Sneakers, and the sneaker industry, represent another front in the longer war over gender equity. Perhaps sneakers will be the battle that leads to lasting change.
Female Athletes and Sneakers
The 1920s marked the first time women publicly participated in sports and leisure culture. As a result, women’s athletic footwear tried to toe the line between form and function by combining rubber soles to heeled shoes to maintain women athletes’ femininity. Following this moment in women’s sneaker history, little happened involving women and sneakers.
In fact, since the 1920s, “footwear endorsed [and worn] by female athletes has had little to no impact on sneaker culture . . . the majority of the most coveted sneakers are not made in women’s sizes, to the frustration of female aficionados,” according to the Brooklyn Museum’s exhibition, “The Rise of Sneaker Culture.”
During the same decade, the Converse All Star heralded a new era in men’s athletic sneakers. Originally released in 1917, Chuck Taylor joined the Converse company in 1921 as a salesman/basketball evangelist and spread the gospel of the Converse All Star around the country. Taylor was so successful that Converse added his signature to the shoe’s ankle patch in 1932, forever after branding the shoe the Chuck Taylor All Star. Following the “Chuck Taylor,” it would be almost another forty years before the modern, signature sneaker emerged.
In 1971, adidas officially re-branded their tennis shoe as the “Stan Smith,” named after American tennis player Stan Smith, and released the first basketball player-endorsed sneaker, “The Jabbar,” worn by Kareem Abdul-Jabbar. These first signature shoes paved the way for the Air Jordan line beginning in 1985, and the contemporary sneaker market and culture. It wouldn’t be until the 1990s that a woman athlete would receive a signature sneaker.
Where are the women athletes in this sneaker history?
Sheryl Swoopes received the first women’s athlete signature shoe in 1995, with the launch of the Nike Air Swoopes. This also marked the second time Nike released an athlete’s signature shoe, the Air Jordan being the first. The Air Swoopes would see yearly releases until the final model, the Air Swoopes Premier, was released in 2002. Nike recently announced an Air Swoopes 2 retro, to be released fall 2018.
During its initial retail run, the Air Swoopes line was inspiring for a generation of women basketball players. Current WNBA star Elena Delle Donne told Rolling Stone that, “I didn’t even care what they looked like. I just heard that her [Sheryl Swoopes] shoes were out and available and I knew I needed to have them. For me, it was just the fact that I was able to wear a pro women’s basketball player’s shoes and not always have to wear the men’s.”

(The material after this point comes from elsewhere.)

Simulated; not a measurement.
{"step": "Ru(C2H5)(Cp)* → Ru(Cp)* + C2H5*", "abbreviations": {"Cp": "cyclopentadienyl, C5H5"}, "face": "Ru(10-11)", "about": "Part of a network of reactions for the thermal atomic layer deposition of Ru on itself. The slab was cut from the crystal at rev-vdW-DF2's lattice (a = 2.711, c = 4.276 Å), and is 6.5 Å thick, with its lowest 50% of atoms held. In rev-vdW-DF2 its surface energy is 10% above that of the lowest face that was tried, (0001). In rev-vdW-DF2's tests of this slab with Cl, CO and an adatom, a finer k-mesh than the energies' moved an energy of adsorption by up to 0.02 eV (1.0%), a wider cell (where the site was the same) by 0.008 eV (0.4%), and more held layers by 0.09 eV (4.8%), where the percentages are of those energies' mean size.", "method": "Plane-wave PAW DFT in our DFT code. rev-vdW-DF2 made the structures and vibrations, from starts that learned potentials proposed, and r²SCAN+rVV10, optB88-vdW and RPBE are single points on those structures. optB88-vdW is close kin to rev-vdW-DF2, so their agreement shows little, and RPBE has no dispersion, so it binds large fragments too weakly. A star marks what is adsorbed. Each fragment is alone in its cell on a clean face, where a film that grows is crowded and rough. Energies are electronic, with no zero-point energy unless they say so. The slab is Ru56, with its lowest 28 atoms held, in a cell of 0.93 nm² by 25 Å, with a dipole correction. Its k-mesh is 2×2 shifted for structures and 3×3 for energies, which are extrapolated from a Gaussian smearing of 0.2 eV. Each energy had a search for lower electronic states. rev-vdW-DF2's also tested for a magnet, and the other methods have spin only where it found one. Reactants and products are each at their lowest found, and apart, from runs that aren't among those timed here. Atoms count as bonded within 1.22 times the sum of their covalent radii plus 0.1 Å, and hollows of different stacking aren't told apart.", "search": "The learned potential PET-MAD began 18 scans and 40 guesses with the bonds half made, and refined the lowest, which it also tried at 24 other places. Another learned potential climbed from 32 copies of the lowest tops. DFT tried 3 of the lowest paths, and a lower one may exist. Moves between sites and conformers are taken to be faster than the step. One calculator jumped between all these structures, which is the likely cause of any warning on its trajectory's energy.", "known_errors": ["Against 15 barriers of small molecules on Ru, Rh, Ir and NiAl, derived from measurements (three are those of functionals that match molecular beams, one of them RPBE), the mean absolute error was 0.41 eV (46% of the mean size) in rev-vdW-DF2, 0.50 (55%) in r²SCAN+rVV10, 0.35 (39%) in optB88-vdW and 0.16 (18%) in RPBE. On average rev-vdW-DF2 put the 7 from the gas 0.56 eV (77%) too low, the 5 splittings on the surface 0.29 eV (31%) too low and the 3 recombinations 0.28 eV (22%) too high. In rev-vdW-DF2, 29 differences between them of over 0.2 eV (0.87 on average) were 58% off, and 86% had the right sign. So rev-vdW-DF2 missed our pass mark (0.2 eV and 25%, with differences under 50% off and 85% right in sign). RPBE met it. Trends between faces are barely tested. No measured case had a halogen, a precursor or a large ligand, or was on Mo or a silicide.", "In all 26 whole reactions that were checked against tabulated enthalpies (of metal halides, carbonyls and RuO₄), all four methods put the way from the gaseous precursor to the film too far uphill, by a mean 1.6 to 1.9 eV a molecule (47% to 57% of the mean size). Their spread doesn't show this error, and how it's shared among the steps is unknown.", "A random 162 steps were searched again on PET-MAD alone, about three times as hard and from another seed. In rev-vdW-DF2 its top was over 0.1 eV lower (about 14% of a typical barrier) in 24, and that much higher in 11. Only 10 of the lower ones were converged saddles that lead to the products, and those were at most 0.5 eV lower.", "As a test of the program alone, VASP made r²SCAN+rVV10 single points on the same structures for 83 steps of smaller fragments without spin. Its barriers differed from our DFT code's by a mean 0.003 eV (0.5% of their mean size), and by at most 0.01."], "outcome": "The top is a saddle that was converged on DFT's forces, with a negative curvature along its mode. DFT relaxations from its two sides gave the structures before and after it.", "top_above_the_reactants_eV": {"rev-vdW-DF2": 0.76, "r²SCAN+rVV10": 0.86, "optB88-vdW": 0.66, "RPBE": 0.34, "range": "0.52 eV, 79% of their mean size (0.20 eV without RPBE)"}, "reaction_energy_eV": {"rev-vdW-DF2": -0.45, "r²SCAN+rVV10": -0.47, "optB88-vdW": -0.48, "RPBE": -0.99, "range": "0.54 eV, 90% of their mean size (0.03 eV without RPBE)", "signs": "agree"}, "rates": {"about": "By transition-state theory, at kT/h over the highest in free energy of the top and the two sides, with no tunnelling, diffusion or count of equivalent paths. Where two fragments meet, a constant is per site, and is to be multiplied by both coverages. The adsorbate's atoms vibrate harmonically on a rigid slab, with imaginary modes and those under 50 cm⁻¹ raised to that, which understates the entropy of what is loosely bound.", "°C": [200, 300, 400], "forward": {"rev-vdW-DF2_zero_point_change_to_the_top_eV": 0.04, "rev-vdW-DF2_prefactor_over_the_top_at_300_°C_per_s": "7.5e+12", "log10_rate_constant_per_s": {"rev-vdW-DF2": [4.3, 5.9, 6.9], "r²SCAN+rVV10": [3.3, 5.0, 6.2], "optB88-vdW": [5.4, 6.7, 7.7], "RPBE": [8.9, 9.6, 10.1], "range": [5.6, 4.6, 3.9], "range_without_RPBE": [2.1, 1.7, 1.5]}}, "backward": {"rev-vdW-DF2_zero_point_change_to_the_top_eV": -0.03, "rev-vdW-DF2_prefactor_over_the_top_at_300_°C_per_s": "3.8e+12", "log10_rate_constant_per_s": {"rev-vdW-DF2": [0.0, 2.2, 3.8], "r²SCAN+rVV10": [-1.3, 1.2, 2.9], "optB88-vdW": [0.8, 2.9, 4.4], "RPBE": [-1.2, 1.2, 2.9], "range": [2.1, 1.7, 1.5], "range_without_RPBE": [2.1, 1.7, 1.5]}}}, "in_rev-vdW-DF2": {"apart": {"Ru(C2H5)(Cp)*": "Ru to 5 Ru; C to 1 Ru (×4)", "Ru(Cp)*": "Ru to 4 Ru", "C2H5*": "C to 3 Ru; H to 1 Ru (×2)"}, "along_the_path": {"before": {"eV_against_the_top_on_the_structures_mesh": -0.3, "parting_Ru1–C2_Å": 2.16, "bonded": "Ru to 4 Ru; C to 1 Ru; H to 1 Ru"}, "top": {"eV_against_the_top_on_the_structures_mesh": 0.0, "parting_Ru1–C2_Å": 2.38, "bonded": "Ru to 4 Ru; C to 1 Ru"}, "after": {"eV_against_the_top_on_the_structures_mesh": -0.71, "parting_Ru1–C2_Å": 3.54, "bonded": "Ru to 4 Ru; C to 2 Ru; H to 1 Ru"}}, "at_the_top": {"bonds_to_the_slab_Å": {"Ru1–Ru(s)": [2.56, 2.67, 2.7, 2.76], "C2–Ru(s)": [2.18]}, "own_bonds_Å": {"Ru1–C2": 2.38, "C2–H3": 1.15, "C2–C5": 1.53, "Ru1–C9": 2.28, "Ru1–C11": 2.25, "C9–C11": 1.42, "Ru1–C13": 2.24, "C11–C13": 1.44, "Ru1–C15": 2.26, "C13–C15": 1.42, "Ru1–C17": 2.27, "C9–C17": 1.43, "C15–C17": 1.43}, "bader_charge_e": -0.06, "bader_charges_e": {"Ru1": 0.35, "C2": -0.29, "C5": 0.02, "C9": -0.08, "C11": -0.1, "C13": -0.1, "C15": -0.09, "C17": -0.12}, "work_function_eV": {"clean": 5.2, "with_it": 3.94}, "d_band_centre_of_the_bonded_atoms_when_clean_eV": -1.38, "largest_move_of_a_slab_atom_Å": 0.11, "wavenumbers_cm-1": "240i 55 61 71 76 115 118 136 160 199 236 288 315 325 343 367 544 553 783 793 801 803 818 834 876 876 910 975 984 996 1035 1042 1088 1101 1109 1237 1285 1337 1343 1346 1389 1409 1411 1426 2386 2873 2893 2931 2989 3066 3121 3136 3141 3155", "structure_Å": "Ru1 0.00 0.00 1.79; C2 -1.35 1.92 2.20; H3 -1.25 2.99 1.82; H4 -0.48 1.97 2.88; C5 -2.67 1.75 2.94; H6 -2.99 0.70 3.00; H7 -3.48 2.29 2.40; H8 -2.63 2.17 3.96; C9 1.76 -0.62 3.10; H10 2.80 -0.40 2.85; C11 0.88 0.19 3.86; H12 1.12 1.15 4.29; C13 -0.39 -0.49 3.94; H14 -1.28 -0.12 4.45; C15 -0.29 -1.71 3.24; H16 -1.07 -2.46 3.12; C17 1.04 -1.80 2.71; H18 1.46 -2.65 2.17; Ru(s) 1.25 -1.38 -0.26; Ru(s) 1.28 1.29 -0.21; Ru(s) -1.41 -1.46 0.06; Ru(s) -1.38 1.33 0.10"}}, "doubts": [], "run_times": ["a search for a fragment's poses with the learned potential PET-MAD (74 atoms): 575 s on 16 vCPUs (Intel Xeon).", "a search for a step's saddles with the learned potential PET-MAD (74 atoms): 1,453 s on 16 vCPUs (Intel Xeon).", "rev-vdW-DF2 search for a saddle and its ends in our DFT code, with the learned potential PET-MAD choosing the steps, 2 runs (74 atoms): 397 to 927 s each on 16 vCPUs (AMD EPYC).", "rev-vdW-DF2 relaxation of a slab in our DFT code (56 atoms): 27 s on 16 vCPUs (AMD EPYC).", "rev-vdW-DF2 single point on a slab in our DFT code, with a search for lower electronic states, 3 runs (56 to 74 atoms): 19 to 386 s each on 16 vCPUs (AMD EPYC).", "r²SCAN+rVV10 single point on a slab in our DFT code, with a search for lower electronic states, 2 runs (56 to 74 atoms): 107 to 141 s each on 16 vCPUs (AMD EPYC).", "optB88-vdW single point on a slab in our DFT code, with a search for lower electronic states, 2 runs (56 to 74 atoms): 57 to 68 s each on 16 vCPUs (AMD EPYC, Intel Xeon).", "RPBE single point on a slab in our DFT code, with a search for lower electronic states, 2 runs (56 to 74 atoms): 29 to 58 s each on 16 vCPUs (AMD EPYC, Intel Xeon).", "searches for saddles and their ends with a learned potential, and not DFT (74 atoms): 26 s on one shared H100.", "rev-vdW-DF2 force constants of an adsorbate by finite differences in our DFT code, 3 runs (74 atoms): 431 to 616 s each on 16 vCPUs (AMD EPYC, Intel Xeon)."]}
one, with a slightly earlier way of choosing the path, moved 102 barriers by 4 kJ/mol (6%) on average, 13 of them by over 10, and by at most 26. Converging and vibrating the structures again in a triple-zeta basis on every atom moved 21 smaller cases' barriers by 1.2 kJ/mol (1.4%) on average, and by at most 4. The forces leave out the grid's response. Adding it, on a finer grid, moved 34 structures' free energies by 0.3 kJ/mol on average (0.4% of a typical barrier), and by at most 3.", "separate_reactants": {"about": "The zero of every level is the cluster alone at 1 mol/L, and the etchant together with its waters at 1 mol/L, each in the continuum. That leaves out the coming together of Cl⁻, H₃O⁺ and HF from a dilute bath, whose free energy is +34 kJ/mol by ωB97M-V at 1 mol/L, from three waters round each.", "cluster": {"centre": "Si2", "centre's_charge": 1.85, "centre's_neighbours": [{"atoms": "Si2–N5", "group": "NH(Si), which leaves", "length_ang": 1.715, "bond_order": 0.76, "charge": -1.21, "hydrogen_bonds_accepted": 0}, {"atoms": "Si2–N1", "group": "NH₂", "length_ang": 1.704, "bond_order": 0.82, "charge": -1.06, "hydrogen_bonds_accepted": 0, "angle_from_the_leaving_atom": 121}, {"atoms": "Si2–N3", "group": "NH₂", "length_ang": 1.691, "bond_order": 0.86, "charge": -1.05, "hydrogen_bonds_accepted": 0, "angle_from_the_leaving_atom": 106}, {"atoms": "Si2–F4", "group": "F", "length_ang": 1.635, "bond_order": 0.59, "charge": -0.6, "hydrogen_bonds_accepted": 0, "angle_from_the_leaving_atom": 104}], "highest_filled_eV": -9.524, "lowest_empty_eV": 0.815}, "etchant_with_its_waters": {"molecules": "Cl⁻ + HF + H₃O⁺ + 2 H₂O", "highest_filled_eV": -9.801, "imaginary_modes_counted_as_real_per_cm": ["38i"]}}, "mechanism": "associative: the centre takes a new group, and the bond breaks afterwards", "lowest_path_found": [{"point": "the reactants' complex", "molecules": "Si₂H₉N₃F⁺ + HF + Cl⁻ + 3 H₂O", "free_energy_at_25_C_kJ_per_mol": {"ωB97M-V": -15.3, "PBE0-D3(BJ)": -19.2, "r²SCAN-D4": -13.9, "LC-ωPBE-D3(BJ)": -16.3, "ωB97M-V in C-PCM": -19.8}, "energy_without_thermal_terms_by_ωB97M-V_kJ_per_mol": -83.9, "centre": "Si2", "centre's_charge": 1.9, "centre's_neighbours": [{"atoms": "Si2–N5", "group": "NH(Si), which leaves", "length_ang": 1.681, "bond_order": 0.87, "charge": -1.19, "hydrogen_bonds_accepted": 0}, {"atoms": "Si2–N1", "group": "NH₃", "length_ang": 1.81, "bond_order": 0.58, "charge": -0.82, "hydrogen_bonds_accepted": 0, "angle_from_the_leaving_atom": 114}, {"atoms": "Si2–N3", "group": "NH₂", "length_ang": 1.688, "bond_order": 0.86, "charge": -1.03, "hydrogen_bonds_accepted": 1, "angle_from_the_leaving_atom": 114}, {"atoms": "Si2–F4", "group": "F", "length_ang": 1.611, "bond_order": 0.64, "charge": -0.57, "hydrogen_bonds_accepted": 0, "angle_from_the_leaving_atom": 108}]}, {"point": "saddle 1", "what": "Between the two ends of its descents, Si2–F7 forms and H20 moves from F7 to O10.", "unstable_mode_per_cm": "133i", "that_mode_mostly_changes": ["Si2–F7", "F7–H20", "O10–H20"], "free_energy_at_25_C_kJ_per_mol": {"ωB97M-V": -13.3, "PBE0-D3(BJ)": -7.9, "r²SCAN-D4": -12.3, "LC-ωPBE-D3(BJ)": -10.9, "ωB97M-V in C-PCM": -11.4}, "energy_without_thermal_terms_by_ωB97M-V_kJ_per_mol": -82.2, "centre": "Si2", "centre's_charge": 1.89, "centre's_neighbours": [{"atoms":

Not surprisingly, Donne’s Nike React Hyperdunk 2017 was released in a red, black, and white colorway in homage to the Air Swoopes 1.
From 1995 until 2012, Nike, adidas, Fila, and Reebok all released signature shoes for WNBA players including Lisa Leslie, Cynthia Cooper, Rebecca Lobo, Nicki McCray, Dawn Staley, and Chamique Holdsclaw. In 2011, Maya Moore became the first female basketball player to sign with Nike’s Jordan Brand. Since signing, several Moore-inspired retro Jordans have been released, including a May 2018 Air Jordan 11 low, called the “Rook to Queen,” celebrating her first WNBA championship. However, Moore has yet to receive the signature treatment.
New Activists, Same Cause
Like the WNBA stars who came before them, women skateboarders are also demanding sneaker and gender equity.
In fall 2017, Nike SB announced its first line of skate shoes designed exclusively for women, the Nike SB Bruin High. Nike SB pro skater Lacey Baker said that previous to the Nike SB Bruin High she, “used to look up how to modify [her] shoes on the internet so that [she] could make them fit better.”
Following Nike SB’s initial shoe announcement, Lacey Baker was tapped to help create the first women’s skateboarder-designed edition of the Nike SB Bruin High. Released in February 2018, the Nike SB Bruin High x Lacey Baker featured contrasting eye designs on the heels to signify visibility for marginalized groups. As a vocal proponent for LGBTQ equality, Baker’s model points to the commonplace marginalization and invisibility women and the LGBTQ community face through underrepresentation in mainstream media.
From labor strikes, WNBA signature shoes, women skateboarders, to sneakers designs, women in sneakers have always been pushing against restrictive social, cultural, and political gender norms. Perhaps now, more than ever.